On the other hand, it was pointed out in a more recent article of Granville that (as with the current situation), Siegel zeroes can sometimes serve to enforce the parity barrier, rather than overcome it, and responds to my previous statement with the comment “this claim needs to be treated with caution, since its truth depends on the context”.

I actually agree with Granville here, and I propose here a synthesis of the two situations. In the absence of a Siegel zero, standard heuristic models in analytic number theory (such as the ones discussed in this post) typically suggest that a given quantity {X} of interest in number theory (e.g., the number of primes in a certain set) obey an asymptotic law of the form

\displaystyle  X = \mathrm{Main\ term} + \mathrm{Error\ term}

where {\mathrm{Main\ term}} is generally fairly well understood, while {\mathrm{Error\ term}} is expected to fluctuate “randomly” (or more precisely, pseudorandomly) and thus be smaller than the main term. However, a major difficulty in analytic number theory is that we often cannot prevent a “conspiracy” from occurring in which the error term becomes as large as, or even larger than the main term: the fluctuations present in that term are often too poorly understood to be under good control. The parity barrier manifests by providing examples of analogous situations in which the error term is indeed as large as the main term (with an unfavorable sign).

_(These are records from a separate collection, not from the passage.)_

Surrogate-model predictions

Crystal	Functional	Remark	Work of separation [J/m²]
P213 RhSi(111) on Fm-3m Li2O(111)	ML-estimated r2SCAN+rVV10	this method failed a lab check: work of separation	1.3
Ti5Se4(100) (I4/m)/LaRu2(111) (Fd-3m)	ML-estimated r2SCAN+rVV10	-	1.6
Ti2AlN(0001) (P63/mmc)/Hf5Al3N(0001) (P63/mcm)	ML-estimated r2SCAN+rVV10	-	4.3
Pm-3m TlBr(110) on R-3m KErTe2(10-14)	ML-estimated r2SCAN+rVV10	-	0.4
Te(10-10) (P3121)/ZrSiO4(100) (I41/amd)	ML-estimated r2SCAN+rVV10	-	0.3
Pm-3m ThRh3(100) on Cmcm AgCuS(010)	ML-estimated r2SCAN+rVV10	this method failed a lab check: work of separation	3.3
YTaO4(001) (P2/c)/CaMoO4(001) (I41/a)	ML-estimated r2SCAN+rVV10	-	1.7
Nb(110) on SiO2(100) (rutile structure)	ML-estimated r2SCAN+rVV10	this method failed a lab check: a work of adhesion's change between two substrates	1.3
Fm-3m Yb(100) on I4/mmm CaO2(001)	ML-estimated r2SCAN+rVV10	this method failed a lab check: work of separation	7.5
TaN(11-20) (P-62m)/TiAlN2(110) (P4/mmm) [rock salt (100)]	ML-estimated r2SCAN+rVV10	-	3.5
Na(110) (Im-3m)/La2O2Te(103) (I4/mmm)	ML-estimated r2SCAN+rVV10	this method failed a lab check: work of separation	0.5
PtSe2(0001) (P-3m1)/KLuS2(10-14) (R-3m)	ML-estimated r2SCAN+rVV10	this method failed a lab check: work of separation	0.4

However, the presence of a Siegel zero tends to “magnetize” the error term by pulling most of the fluctuations in a particular direction. In many situations, what this means is that one can obtain a refined asymptotic of the form

\displaystyle  X = \mathrm{Main\ term} + \mathrm{Siegel\ correction} + \mathrm{Better\ error\ term}

where {\mathrm{Better\ error\ term}} now fluctuates less than the original {\mathrm{Error\ term}}, and in particular can (in some cases) be shown to be lower order than {\mathrm{Main\ term}}, while {\mathrm{Siegel\ correction}} is a new term that is often explicitly describable in terms of the exceptional character {\chi} associated to the Siegel zero, as well as the location {\beta} of the Siegel zero {L(\beta,\chi)=0}. A typical example is the problem of estimating the sum {\sum_{n \leq x: n = a\ (q)} \Lambda(n)} of primes in an arithmetic progression. The Siegel–Walfisz theorem gives a bound of the form

\displaystyle  \sum_{n \leq x: n = a\ (q)} \Lambda(n) = \frac{x}{\varphi(q)} + O_A( x \log^{-A} x )

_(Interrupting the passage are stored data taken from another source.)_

Estimated by a model fitted to DFT

According to ML-predicted r²SCAN+rVV10, R-3 SbI3(10-11) on Fm-3m CaO(100) has a separation work of 0.31 J/m^2.
According to ML-predicted r²SCAN+rVV10, MgPd(100) grown on holmium(10-10) has a separation work of 3.4 J/m^2.
At the ML-predicted r²SCAN+rVV10 level, NbRh3(100) grown on hafnium(0001) shows a separation work of 5.93 J/m^2.
At the ML-predicted r²SCAN+rVV10 level, Cmcm ZrSi(001) on Pmc21 AlGaN2(010) [wurtzite (10-10)] (remark: this method failed a lab check: work of separation) shows a separation work of 2.79 J/m^2.
According to ML-predicted r²SCAN+rVV10, germanium nitride (10-10) grown on calcium hydride chloride (001) has a separation work of 0.34 J/m^2.
At the ML-predicted r²SCAN+rVV10 level, pentatitanium trisilicide (10-10) grown on lead selenide (110) (remark: this method failed a lab check: work of separation) shows a separation work of 2.19 J/m^2.
At the ML-predicted r²SCAN+rVV10 level, silver subfluoride (01-11) grown on LaRh(010) shows a separation work of 2.28 J/m^2.
At the ML-predicted r²SCAN+rVV10 level, zinc oxide (10-10) grown on zinc silicon nitride (010) shows a separation work of 1.97 J/m^2.
According to ML-predicted r²SCAN+rVV10, potassium magnesium fluoride (110) grown on lanthanum copper oxysulfide (102) has a separation work of 0.92 J/m^2.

for any {A>0} (with an ineffective constant); in the regime {q = O(\log^{O(1)} x)} one can improve the error term to {O( x \exp(-c \log^{1/2} x) )}, but for large {q} one cannot do better than the Brun–Titchmarsh bound of {O(x / \varphi(q))}. However, when there is a Siegel zero {L(\beta,\chi)} in an appropriate range, we can obtain the refined bound

\displaystyle  \sum_{n \leq x: n = a\ (q)} \Lambda(n) = \frac{x}{\varphi(q)} - \chi(a) 1_{q_0|q} 1_{(a,q)=1} \frac{x^{\beta-1}}{\beta} + O( x \exp(\log^{-c} x))

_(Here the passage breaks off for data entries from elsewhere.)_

Estimated by a model fitted to DFT

| Formula | Functional | Work per unit area to separate the interface into two free surfaces [J m-2] |
|---|---|---|
| P6422 TaSi2(10-10) on P4/mmm MnAl(001) | ML-r²SCAN+rVV10 | 3.8 |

Machine-learning estimates, not calculations

Cmc21 WP2(021) on Fm-3m SrSe(100)
functional: estimated r2SCAN+rVV10
remark: this method failed a lab check: work of separation
interface separation energy: 0.56 J/m2

CaSO$_4$(001) covered by BeS(110)
functional: estimated r2SCAN+rVV10
interface separation energy: 0.29 J/m2

Mg$_2$Sn(111) covered by PbI$_2$(0001)
functional: estimated r2SCAN+rVV10
interface separation energy: 0.35 J/m2

ScAuSn(110) covered by Na$_3$OCl(100)
functional: estimated r2SCAN+rVV10
interface separation energy: 1.55 J/m2

Pnma TiB(210) on P-3m1 BaMg2P2(10-11)
functional: estimated r2SCAN+rVV10
remark: this method failed a lab check: work of separation
interface separation energy: 1.45 J/m2

Ta$_6$S(10-1) covered by CoSn$_2$(101)
functional: estimated r2SCAN+rVV10
interface separation energy: 2.79 J/m2

HfO$_2$(010) [Pbca] covered by MgPdF$_6$(01-12)
functional: estimated r2SCAN+rVV10
interface separation energy: 1.49 J/m2

CoAsS(010) covered by PtSn(10-10)
functional: estimated r2SCAN+rVV10
remark: this method failed a lab check: work of separation
interface separation energy: 0.93 J/m2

for some {c>0}, where {q_0} is the conductor of {\chi}; see e.g., Theorem 5.27 of Iwaniec–Kowalski. Thus we see the error term is much improved (and in fact can even be made effective), at the cost of introduicing a Siegel correction term which (for {\beta} close to {1} and {x} not too large) is of comparable size to the main term, and can either be aligned with or against the main term depending on the sign of {\chi(a)}.

The implications of such refined asymptotics then depend rather crucially on how the Siegel correction term is aligned with the main term, and also whether it is of comparable order or lower order. In many situations (particularly those concerning “average case” problems, in which one wants to understand the behavior for typical choices of parameters), the Siegel correction term ends up being lower order, and so one ends up with the situation described in my initial blog post, where we are able to get the predicted asymptotic {X \approx \mathrm{Main\ term}} in the Siegel zero case. However, as pointed out by Granville, there are other situations (particularly those involving “worst case” problems, in which some key parameter can be chosen adversarially) in which the Siegel correction term can align to completely cancel (or to highly reinforce) the main term. In such cases, the Siegel zero becomes a very concrete manifestation of the parity barrier, rather than a means to avoid it.